Only the lines of the data below from the one with "compound; space group; method; result" through the one with "WNb3Se2S6; Imm2; r2SCAN+rVV10;" are wanted. Repeat them exactly.

*** Information ***

DFT results

formula; space group; system; method; average DOS within approximately ±0.2 eV of the Fermi level [states/eV per atom]; elastic strain energy [meV/atom]; mean in-plane stress (negative in compression) [GPa]
Au₂SnSb₂; #166; biaxially strained by -3% in the (0001) plane; HSE06; 0.419; 7.854; -1.558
DFT results

compound; space group; method; result
PaCrAsO6; P-31c; r2SCAN+U; "closest Cr–O contact distance 2.00 Å; closest As–O contact distance 2.02 Å; closest Pa–O contact distance 2.17 Å"
PdCoRb2O4; Amm2; r2SCAN+U; highest spin moment in any atom-centred sphere 2.01 μ_B
Cu2Rh2LaB; Cmm2; r2SCAN meta-GGA; "unscreened Drude plasma frequency ħω_p 3.73 eV; lowest unscreened intraband plasma energy over electric-field directions 2.46 eV; lowest plasmon excitation energy 11.81 eV; plasmonic quality factor −ε1/ε2 at 633 nm 0.04; solar absorptance of an opaque sample 41 %; daylight transmission at 10 nm thickness 24 %"
WNb3Se2S6; Imm2; r2SCAN+rVV10; atomic volume 19.8 Å^3/atom
YbSiF7; P21; r2SCAN meta-GGA; "density-of-states mass of conduction electrons 27 m_e; NC (300 K) 3.5e+21 per cm³; CB1–CB2 separation within the CBM spin channel 0.00 eV; valence band DOS mass 36 m_e; Nv at 300 K 5.3e+21 per cm³; valence-band separation Ev1 − Ev2 within the VBM spin channel 0.00 eV"
RuMnTa2; P4/mmm; r2SCAN meta-GGA; "intensity reflection coefficient at 450 nm 57 %; intensity reflection coefficient at 550 nm 56 %; intensity reflection coefficient at 633 nm 54 %; intensity reflection coefficient at 650 nm 53 %"
Cs2PbBr2Cl4; I4/mmm; r2SCAN+rVV10; "energy above the ground-state hull 8 meV/atom; crystal binding energy relative to isolated atoms 2.99 eV atom⁻¹; theoretical density 4.39 g/cm³; E_form (SOC) -1.539 eV atom⁻¹"
KRbCs2I4; P2/m; r2SCAN+rVV10; conduction-band effective mass 0.35 m_e
Cu2LaAsN; Cmcm; r2SCAN meta-GGA; atomic volume 15.6 Å^3/atom
Ni2S; Cmc21; r2SCAN meta-GGA; "average Ni Bader charge 0.35 e; average S Bader charge -0.69 e"
Fe3Pd4; C2/m; r2SCAN meta-GGA; "saturation magnetic polarisation Js 1.26 T; spin polarization P at the Fermi energy -55 %"
TiSc3Rb3S8; R-3m; r2SCAN+rVV10 shifted to the HSE06 gap; "calculated blueshift of the absorption onset from the bandgap 0.10 eV; threshold energy for direct absorption of 10 per micrometer 2.74 eV; linear absorption coefficient (direct transitions, 589 nm) 2.4 per μm; ideal solar cell efficiency for a 0.5 μm thick absorber with direct absorption only 20.5 %"
NbSeI; R3m; r2SCAN+rVV10; "width of the fully spin-polarized energy window below the VBM 0.22 eV; E_CBM(opposite spin) − E_CBM 0.16 eV"
Ta8Nb2Au; C2/m; r2SCAN meta-GGA; "perceptual lightness L* 80; a* value 2; CIELAB b* (+ yellow, − blue) 8; CIELAB chroma C* 8"
In4CaSr2Ba; R-3m; r2SCAN meta-GGA; "electron occupation of the 5p subshell per barium atom 5.9; occupied Ba 5p band centre relative to EF -13.82 eV; electron occupation of the 5s subshell per indium atom 1.6; occupied In 5s band centre relative to EF -5.15 eV; electron occupation of the 5p subshell per indium atom 2.6; occupied In 5p band centre relative to EF -1.24 eV"
ZnBeTe2; I-42d; r2SCAN+rVV10; "Bader volume averaged over Zn sites 16.5 Å^3; Bader volume averaged over Be sites 3.0 Å^3; Bader volume averaged over Te sites 40.4 Å^3"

First-principles data

| Formula | Symmetry | System | experiment | Theory | Remark | Result |
|---|---|---|---|---|---|---|
| bcc elemental iron | - | - | a = 2.866 Å (bcc, ferrite phase in carbon steel) | rVV10 | - | lattice constant a 2.840 Å |
| Heusler Co₂GaTi | - | - | net moment = 0.188 μB/atom | HSEsol | in its own antiferromagnetic order | magnetic moment per atom 0.0 μ_B/atom |
| orthorhombic perovskite lanthanum gallium oxide | - | - | band gap = 4.4 eV | B3LYP | - | calculated E_g (direct) 5.41 eV |
| Th3P4-type La₃S₄ | - | - | a = 8.748 Å (Th3P4 type) | DFT (PBEsol) | - | lattice constant a 8.610 Å |
| orthorhombic iron disilicide | - | - | - | HSEsol | - | magnetic moment per atom 0.0 μ_B/atom |
| tetragonal Br₅CsPb₂ | - | on the r2SCAN+rVV10 structure | optical gap = 3.4 eV (tetragonal layered, single crystal, UV-vis absorption) | G0W0 from r2SCAN | - | calculated energy band gap 4.8 eV |
| Bi₂CdS₄ | C2/m | - | - | RPBE | - | formation energy from the elements -0.4 eV per atom |
| phenakite-type dilithium tetrafluoroberyllate | - | - | formation enthalpy = -543.4 kcal/mol, or -3.366 eV/atom (298 K) | PET-OMat (a learned potential that was trained on PBE), at its own relaxed structure and not DFT's | - | formation energy from the elements -3.1 eV per atom |
| chalcopyrite zinc tin diarsenide | - | - | - | r2SCAN+rVV10 | - | elastic modulus C33 97.6 GPa; elastic modulus C44 47.1 GPa; elastic modulus C66 47.2 GPa |
| beryllonite (sodium beryllium phosphate) | P2₁/c | - | volume = 10.74 Å³/atom (diffraction) | r2SCAN+D3 | - | atomic volume 10 Å³ per atom |
| Ni2TiAl | Fm-3m | - | a = 5.85 Å (L2_1 (Heusler)) | revTPSS | - | lattice constant a 5.831 Å |
| L12 LuPt3 | Pm-3m | - | - | HSE06 hybrid DFT | - | magnetic moment per atom 0.1 μ_B/atom |
| FeSi-type chromium monosilicide | - | - | - | r2SCAN meta-GGA | - | cohesive energy (E_c) 4.24 eV per atom |
| rhombohedral chromic bromide | - | - | - | r2SCAN meta-GGA | the highest polar mode's | TO(Γ) frequency 302 cm⁻¹ |
| Ba5Nb4O15 | P-3m1 | - | a = 5.79, c = 11.75 Å (Ba5Ta4O15 type) | r2SCAN+D4 | - | lattice constant a 5.799 Å; lattice parameter c 11.787 Å |
| beta-Ga2O3 | C2/m | - | - | BLYP | - | elastic modulus C33 300 GPa; elastic modulus C44 32.8 GPa; elastic modulus C66 88.6 GPa |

{"compound": "Hf4CuGa intermetallic", "space_group": "No. 124", "method": "r2SCAN meta-GGA", "spectral width of the hyperbolic regime [eV]": 0.00, "avg. Im ε_inter for λ from 800 to 2500 nm": 43}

CaMnRuSi$_2$ (space group #119) | PET-OMat-S (machine-learned potential) | min. optical phonon freq. at Γ (imag. as negative): 167.6 cm-1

DFT results

Fe2Ni3Pd (P4/mmm) / SevenNet-l3i5 (machine-learned potential) / volume per atom: 11.9 Å³ per atom
AgTlTe (Pnma), +1.6% equibiaxial strain in (001) / HSE06 hybrid DFT / volume per atom: 29.0 Å³ per atom [observed: unstrained AgTlTe (Pnma): volume 27.63 Å³/atom (diffraction)]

Calculated properties

With PET-OMat-S (machine-learned potential), we obtain for V2Mn in I4/mmm a volume of 12.3 Å³ per atom.
Calculations on Ge2Sn3 in R3m, No. 160 (biaxial ε∥ = +1.5%, (0001) plane) with r²SCAN yield a lowest ω_opt(Γ) (< 0 if imaginary) of 31.31 1/cm.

First-principles data

formula  space group  system  functional  remark  result
Mg<sub>2</sub>BeC  R3m, no. 160  spin-orbit: if heavy  DFT (r2SCAN)  -  phonon-limited resistivity at 300 K along the best direction in r2SCAN, with any correction for spin-orbit coupling 21.39 μΩ cm; ratio of the highest to the lowest resistivity by direction in r2SCAN, with any correction for spin-orbit coupling 1.04; phonon-limited resistivity at 77 K by Ziman's formula in r2SCAN, with any correction for spin-orbit coupling 1.42 μΩ cm; rise of the phonon-limited resistivity with temperature at 300 K in r2SCAN, with any correction for spin-orbit coupling 0.477 % per K; Drude lifetime of the electrons at 300 K in r2SCAN, with any correction for spin-orbit coupling 28.7 fs; plasma energy in r2SCAN, with any correction for spin-orbit coupling 2.79 eV
K<sub>8</sub>LiTe  R3m, no. 160  -  DFT (r2SCAN)  -  shear modulus 2 GPa; Young's modulus 6 GPa
ordered Sr<sub>0.5</sub>Ca<sub>0.5</sub>NiH<sub>3</sub>  P4/nmm, no. 129  -  DFT (r2SCAN)  -  bulk modulus 77 GPa
Be<sub>7</sub>SiN<sub>6</sub>  P-4m2, no. 115  temperature: 300  Boltzmann equation in PET-MAD, on a structure that the potential relaxed and DFT didn't  -  share of the lattice thermal conductivity that is tunnelling between modes at 300 K by the Boltzmann equation in a learned potential 2.37 %; share of the heat-carrying phonons' scattering that is by four-phonon collisions at 300 K by the Boltzmann equation in a learned potential 5.4 %; free path beyond which half of the heat is carried at 300 K by the Boltzmann equation in a learned potential 18.4 nm; lattice thermal conductivity along a at 300 K by the Boltzmann equation in a learned potential 36.91 W/(m K); lattice thermal conductivity along b at 300 K by the Boltzmann equation in a learned potential 36.91 W/(m K); lattice thermal conductivity along c at 300 K by the Boltzmann equation in a learned potential 11.44 W/(m K)
HgP<sub>2</sub>  Pna2<sub>1</sub>, no. 33  temperature: 600, bands: hse06, carriers: holes, doping: 19  phonons at Γ and the response to a field (r2SCAN)  -  static permittivity, as AMSET was given it 15.4; polar phonon's effective energy 14 meV
ZnBeTe<sub>2</sub>  R3m, no. 160  -  DFT (r2SCAN)  -  formation energy -0.5 eV per atom
SrRh<sub>2</sub>Bi<sub>2</sub>  P4/nmm, no. 129  -  DFT (r2SCAN)  the magnetic order is undecided  largest atomic moment 0.33 μB; magnetisation 0.00 T; size of the spin polarisation at Fermi level 0.00 %; lead of parallel spins over the best other order -1 meV per magnetic atom
C14 ScMn<sub>2</sub>  -  spin-unpolarized  DFT (r2SCAN)  -  volume 14 Å³ per atom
compound; space group; system; theory; remark; formation energy [eV/atom]
monoclinic NiMn2S4; C2/m; -; DFT-HSE06; "not the ground state; doubtful: it includes the strain energy of another functional's geometry"; -0.3
orthorhombic PbGa2Se2Te2; Cccm; -; SCAN+rVV10; -; -0.4
trigonal LaSrZn2Sn2; P-3m1; -; DFT-r2SCAN; -; -0.7
rhombohedral Sc4RhCo2Zn; R-3m; -; DFT-HSE06; -; -0.5
cubic Mn2CoIn; F-43m; -; MS-PBEl; doubtful: it includes the strain energy of another functional's geometry; 0.0
hexagonal SrPtAu4; P-6m2; -; TM; -; -0.4
orthorhombic SrPbHf2O6; Pmma; Pmma order with 33% unlike pairs; DFT (LDA); doubtful: it includes the strain energy of another functional's geometry; -3.4
orthorhombic Ti2Cu3Ga; Cmmm; -; DFT-HSE06; doubtful; -0.1
BaZn2P2; P-3m1; -; vdW-DF-C09; -; -0.7
monoclinic TeAsI; C2; -; MS1; doubtful: it includes the strain energy of another functional's geometry; -0.1
monoclinic Cu2HgSc2S5; Cm; -; DFT-PBEsol; -; -1.0
FrMnBi; P4/nmm; -; DFT-PBEsol; -; 0.0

Q: What does HSE give for a vacancy of N in wurtzite GaN [P63mc] (charge 0, spin 1/2, about Cs symmetry, nucleus: Ga with 3 N at 1.95 to 1.96 Å, with the most spin)?
A: The quadrupole coupling eQVzz/h of ⁶⁹Ga is 27.5 MHz, the field-gradient asymmetry η is 0.55, the net spin on the atom (in its Voronoi cell) is 0.158 electrons, the net s spin on the atom (in its PAW sphere) is 0.039 electrons, the net p spin on the atom (in its PAW sphere) is 0.049 electrons and the net d spin on the atom (in its PAW sphere) is 0.007 electrons.

Q: What does PBEsol on HSE06 geometries give for a Mg atom occupying a Ga lattice site adjacent to the H interstitial in monoclinic gallium sesquioxide (charge +1, spin 1/2, on the Ga site with 6 O at a mean 2.00 Å, about C1 symmetry, nucleus: Ga with 6 O at 1.93 to 2.11 Å, 2.11 Å from the atom with the most spin)?
A: The quadrupole coupling eQVzz/h of ⁶⁹Ga is 15.4 MHz and the net spin on the atom (in its Voronoi cell) is -0.005 electrons.

Q: What does HSE give for an Ir atom occupying a Ga lattice site in indium gallium zinc oxide [P2/m] (Ga and Zn ordered in rows, charge +1, spin 1/2, about Cs symmetry, nucleus: Ga with 5 O at 1.89 to 2.23 Å, 3.16 Å from the atom with the most spin)?
A: The quadrupole coupling eQVzz/h of ⁶⁹Ga is 9.32 MHz, the field-gradient asymmetry η is 0.69, the net spin on the atom (in its Voronoi cell) is -0.001 electrons and the net s spin on the atom (in its PAW sphere) is -0.001 electrons.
Computed values

* Sc5FeZn4 (space group #123): DFT (PBEsol) elastic constant C33 118.9 GPa, elastic constant C44 62.26 GPa, Poisson's ratio (Hill average) 0.283, longitudinal speed of sound in a polycrystal 5.406 km/s, transverse speed of sound in a polycrystal 2.972 km/s, elastic Debye temperature 381.7 K
* ZnAlNO (space group #26), As at the O position (AsO), 1 in 8: DFT (PBEsol) net spin moment of the cell 0.925 μB, largest spin moment on one atom 0.256 μB
* Pd5CuAl6 (space group #10), neutral Pd antisite on the Al site (PdAl) (8-fold site), 24-atom cell: HSE06 hybrid DFT density of states within about 0.4 eV of the Fermi level 0.241 states/eV per atom
* Hf3S4SeTe (space group Cm): vdW-DF3-opt2 formation energy -1.51 eV per atom
* Sc4AlAs3Se3 (space group Pmm2): rMS-RPBEl (remark: doubtful) hole mass (harmonic mean over directions) 1.720 m_e
* TaW6 (space group #139), (100) surface, 7.9 Å film: r2SCAN meta-GGA density of states within about 0.2 eV of the Fermi level 0.923 states/eV per atom
* Si8C7Ge (space group #25), neutral missing C atom (VC) (site 3 of 5), 32-atom cell: SCAN+rVV10 density of states within about 0.4 eV of the Fermi level 0.089 states/eV per atom
* BaLaCuS3 (space group #11): DFT (PBEsol) (remark: without LO-TO splitting) highest zone-center phonon frequency 296 cm⁻¹
* Ga6AlN3P4 (space group #160): r2SCAN meta-GGA calculated gap between filled and empty levels 0.000 eV
* Cu2HgSnTe4 (space group #121), Fe at the Cu position (FeCu), 1 in 8: r2SCAN meta-GGA lattice constant a 6.279 Å, lattice constant c 12.39 Å, mean distance from the doped site to its 4 nearest neighbours 2.625 Å, change in volume per atom 0.801 %
* Ca3Pd4Al4 (space group #121), neutral missing Ca atom (VCa), 33-atom cell, from the pure elements: PET-OMAD-S (machine-learned potential) formation energy 2.68 eV
* Zr2NbRh (space group #123): WC density of states within about 0.4 eV of the Fermi level 1.004 states/eV per atom
* titanite-type CaGe2O5 (space group #15), Sn at the Ca position (SnCa), 1 in 4: DFT-LDA (remark: doubtful: it includes the strain energy of another functional's geometry) substitution energy 5.37 eV
* Hg3STe2 (space group #36): Stillinger-Weber (force field) (remark: without LO-TO splitting) highest zone-center phonon frequency 335 cm⁻¹
* Sr2AuAl (space group R3m), neutral Sr vacancy (site 2 of 2), 52-atom cell: HSE06 hybrid DFT density of states within about 0.4 eV of the Fermi level 0.684 states/eV per atom
* Zr2AgS4 (space group #227), Cl at the S position (ClS), 1 in 32: HSE06 hybrid DFT substitution energy 0.30 eV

Simulation summary

Task: estimate the MACE-MPA-0 (machine-learned potential) result for rhombohedral Pb4Cd2SnTe7 in #160.
Answer: volume 33 Å³ per atom

Task: estimate the SevenNet-l3i5 (machine-learned potential) result for tetragonal Ni2SnIn in #123 (remark: without LO-TO splitting).
Answer: highest-frequency Γ mode without LO–TO splitting 159 1/cm

Task: estimate the r2SCAN+SOC result for HfTa2V3C3 in P3m1.
Answer: E_form -0.6 eV atom⁻¹

Task: estimate the r²SCAN result for rhombohedral InGaSc2N4 in #160.
Answer: volume 14 Å³ per atom

Q: What does PBEsol+SOC give for hexagonal TaGe2 (tantalum digermanide) in #180 (+1.5% [0001]/[1-100] shear strain)?
A: The DOS within ~0.2 eV of EF is 0.370 states/eV per atom.

Task: estimate the r2SCAN+SOC result for Ti3LiAl2 in Cmmm.
Answer: E_form -0.2 eV atom⁻¹

Q: What does SevenNet-l3i5 (machine-learned potential) give for cubic RuRhP in #216?
A: The E_form is -0.5 eV atom⁻¹.

Q: What does HSE06 give for rhombohedral GaN (gallium nitride) in #160 (+1.6% biaxial strain parallel to (0001))?
A: The theoretical E_gap is 2.8 eV.
In the lab, unstrained GaN (P63mc) shows a band gap of 3.45 eV (298 K, direct).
Simulation summary

## kotulskite (palladium monotelluride) (space group P63/mmc), +0.75% biaxial strain in the (0001) plane
RPBE+SOC results
calculated VBM–CBM gap: 0.00 eV
experimental value: unstrained PdTe (NiAs type, P63/mmc): band gap 0 eV (a metal, no gap)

Simulation summary

r2SCAN+rVV10 gives ordered BeBr0.5Cl1.5 (space group Cm) (remark: doubtful: it includes the strain energy of another functional's geometry) a ΔH_f of -1.59 eV/atom.
LDA predicts that a 2D sheet of MoSeTe (space group Cm) (2 monolayers) (remark: doubtful) has an electron affinity χ of 4.07 eV.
Task: estimate the r2SCAN+rVV10 result for BeSn2F6 (No. 5).
Answer: magnetic moment 0.00 μB per atom

Task: estimate the r2SCAN+rVV10 result for CsRbPt (No. 194).
Answer: magnetic moment 0.00 μB per atom

Q: What does r2SCAN+D4 give for CuGeSe2Br (No. 11)?
A: The magnetic moment is 0.00 μB per atom.

Task: estimate the PBEsol result for SrAl2H2 (No. 164).
Answer: magnetic moment 0.00 μB per atom

Task: estimate the r2SCAN+D4 result for YTeBr (No. 11).
Answer: magnetic moment 0.00 μB per atom

Task: estimate the r²SCAN result for Li2AgB (No. 164).
Answer: magnetic moment 0.00 μB per atom

Task: estimate the r²SCAN result for CaHF (P4/nmm).
Answer: magnetic moment 0.00 μB per atom

Task: estimate the r2SCAN+rVV10 result for KBBr4 (I41/a).
Answer: magnetic moment 0.00 μB per atom

Q: What does r²SCAN give for Li2Ge4O9 (Pca21)?
A: The magnetic moment is 0.00 μB per atom.

Task: estimate the r2SCAN+rVV10 result for Na2Te5 (No. 2).
Answer: magnetic moment 0.00 μB per atom

Q: What does optB86b-vdW give for Ba2BrF2 (P4mm)?
A: The magnetic moment is 0.19 μB per atom.

Task: estimate the r2SCAN+rVV10 result for potassium calcium bromide (No. 63).
Answer: magnetic moment 0.00 μB per atom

[r2SCAN+rVV10] Fm-3m Cu(110)/I4₁/a NbO₂(100) junction: minimum interfacial distance = 1.91 Å, interface dipole (ID) = 0.58 eV
[r2SCAN+rVV10] Fm-3m PtSn₂(111)/P4/nmm SnO(001) junction: minimum interfacial distance = 3.11 Å, interface dipole (ID) = 0.27 eV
Simulation summary

Compound  Symmetry  Functional  Result
Mn8Co13Sb8  F-43m, #216  r2SCAN  shear modulus 82 GPa; Young's modulus 207 GPa
CaYFeNbO6  P21, #4  r2SCAN  largest atomic moment 3.40 μB; magnetisation 0.00 T; lead of parallel spins over the best other order -5 meV per magnetic atom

With B3LYP-D4/C-PCM, we obtain for the first transition state in the aqueous cleavage of the Si-O bond of Si(OH)3-OSi(OH)3 (a cluster model of SiO2) by acetic acid (3 further explicit waters, etchant at 1 mol/L, associative path; at this point: Si-O forms) a Si-O distance (bond to the leaving group) of 1.653 Å, a magnitude of the imaginary frequency of 92 cm-1, a Si-O distance (forming bond) of 2.125 Å and an angle between the forming bond and the bond to the leaving group of 83 degrees.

Formula & Symmetry & System & Method & Remark & Result & measured \\
\hline
NaTiO2 & R3m, No. 160 & substitutional cobalt on the titanium site (Co(Ti)), 1/7 substitution & LDA & doubtful: the run may have ended in a false, metastable or unconverged electronic or spin state & density of states within about 0.4 eV of the Fermi energy 0.600 states/eV per atom; cell spin magnetic moment 0.000 μB; maximum atom-resolved spin moment 0.000 μB & - \\
cinnabar mercury(II) telluride & - & (10-10) surface, film thickness 17.8 Å & HSE06@PBE & - & electron affinity 4.05 eV & HgTe (F-43m): electron affinity = 5.5 eV \\
ordered PtSe0.25S1.75 & - & neutral selenium on the sulfur site (Se(S)) (site 3 of 3) in a sheet, 36 atoms per supercell & PBEsol & doubtful & E_vac − E_VBM 6.40 eV & - \\
rhombohedral lithium metaniobate & R3c, No. 161 & (11-20) surface, film thickness 5.1 Å & PBEsol & - & surface energy σ 0.94 J m-2 & - \\
ZnAl4HfN6 & Cm & - & MACE-MPA-0 (machine-learned potential) & - & formation energy from the elements -1.27 eV per atom & - \\
Cs2TiCl4Br2 & Imm2, No. 44 & (110) surface, film thickness 12.0 Å & PBE & doubtful: it includes the strain energy of another functional's geometry & surface energy σ 0.05 J m-2 & - \\
ordered SrZr0.5Ti0.5O3 & I4/m, No. 87 & (100) surface, film thickness 8.4 Å & SevenNet-l3i5 (machine-learned potential) & - & surface energy σ 0.97 J m-2 & - \\
carborundum & P6_3mc, No. 186 & neutral copper at an interstitial site (Cu(i)), +3.6% biaxial (0001) strain, 32-atom supercell, Si-rich conditions & PET-OMAD-S (machine-learned potential) & - & defect formation enthalpy ΔHf 3.82 eV & - \\
Ta3Nb2VN6 & P321, No. 150 & - & r2SCAN & - & density of states within about 0.4 eV of the Fermi energy 0.148 states/eV per atom & - \\
TiSiC2 & P3m1, No. 156 & substitutional tantalum on the titanium site (Ta(Ti)) (site 2 of 3), 1/9 substitution & PBE & - & substitution energy E_sub 0.77 eV & - \\
NaLaHf2O6 & I-42m, No. 121 & - & r2SCAN & - & calculated band gap 4.55 eV & - \\
gamma-indium(II) selenide & - & freestanding sheet, N = 3 layers & HSE06@PBE & - & calculated Eg^dir 1.369 eV & bulk InSe (rhombohedral, R3m): smallest direct gap = 1.35 eV \\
Computed values

Q: What does HSE06 hybrid DFT give for Cu₂SiSe₃ (space group No. 14)?
A: The computed bandgap energy is 1.92 eV.

Q: What does the study of adsorption in BEEF-vdW (on RPBE's structures) give for a (11-22)-oriented surface of ordered Ta₀.₅Nb₀.₅Si₂ (space group No. 180)?
A: The BEEF-vdW error estimate for E_ads(H) is 0.12 eV.

Q: What does r2SCAN+rVV10 give for Mg2MnN2 (space group C2/m)?
A: The atomic volume is 11.8 Å3/atom.

Q: What does the study of adsorption in BEEF-vdW (on RPBE's structures) give for a (11-1)-oriented surface of Hf₅YS₈ (space group No. 8) (slab: large)?
A: The BEEF-vdW error estimate for E_ads(H) is 0.13 eV.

Computed values

SevenNet-0 (machine-learned potential) predicts that AgNaSn2I6 [R3] has an incompressibility of 11 GPa.
r2SCAN+D3(BJ) gives Ca6Pd2SbAu3 [Immm] a mean density of states in a window of roughly ±0.4 eV centred on E_F of 0.406 states/eV per atom and a Ca₂PdAu–Ca₂SbAu mixing energy (Fm3̄m endmembers as reference) of 23.48 meV/atom.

*** End of Information ***

(Answer for the task)
compound; space group; method; result
PaCrAsO6; P-31c; r2SCAN+U; "closest Cr–O contact distance 2.00 Å; closest As–O contact distance 2.02 Å; closest Pa–O contact distance 2.17 Å"
PdCoRb2O4; Amm2; r2SCAN+U; highest spin moment in any atom-centred sphere 2.01 μ_B
Cu2Rh2LaB; Cmm2; r2SCAN meta-GGA; "unscreened Drude plasma frequency ħω_p 3.73 eV; lowest unscreened intraband plasma energy over electric-field directions 2.46 eV; lowest plasmon excitation energy 11.81 eV; plasmonic quality factor −ε1/ε2 at 633 nm 0.04; solar absorptance of an opaque sample 41 %; daylight transmission at 10 nm thickness 24 %"
WNb3Se2S6; Imm2; r2SCAN+rVV10; atomic volume 19.8 Å^3/atom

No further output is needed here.